According to Huppenthal, Tucson’s newly-revised classes are in fact little changed from what came before, with ample content that disparages the American government and vilifies whites.
Huppenthal’s letter to Tucson school officials describes numerous class lessons that may violate Arizona’s law. At Cholla High Magnet School, students in a history class were given handouts describing American slavery as “the most brutal in history” and were prompted to explain three ideas in the Declaration of Independence that “are lies, hypocrisy, and break the social contract.”
Additionally, the list of key ideas for a Cholla history course is loaded with concepts taken from the modern far left, including “racial justice theory,” “subtractive schooling” and “resistance theory.”
Sanchez counters, however, that this content is not merely allowed but actually required by the a court ruling in 2013. That year, a federal judge ruled Tucson’s schools were insufficiently desegregated and had to craft new curricula in English and history that would “reflect the history, experiences, and culture of African American and Mexican American communities.”
While the judge at the time said this order did not conflict with Arizona’s ethnic studies law, the district says his intent is irrelevant, as a federal desegregation order will always override state law.

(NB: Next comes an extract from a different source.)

Crystal, Symmetry, Case, Functional, Remark, Result, lab value
InCuSb, F-43m, -, GGA-PBEsol, doubtful: two programs disagree under PBEsol, electron-phonon coupling strength λ 0.487, -
InGa3Al2P6, Pmm2, -, GGA-PBEsol, -, ΔH_f -0.4 eV per atom, -
Ga₂AlNP₂, Imm2, -, GGA-PBEsol, -, volume 17 Å3/atom, -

Sanchez says he hopes Douglas, the new Republican superintendent, will be open to his argument.
“In her campaign, she talked about local control and that parents and communities should have a greater say on what happens in the classroom,” Sanchez told the Tucson Weekly. “I’m not going to prejudge her or assume she’ll carry the same badge as her predecessor.”
Tucson schools have a history of politicization. In March of 2014, the school board officially voted itself an “immigrant destination district” overtly supportive of illegal immigrants, and last fall it voted to prohibit school police officers in the district from questioning students about their immigration status.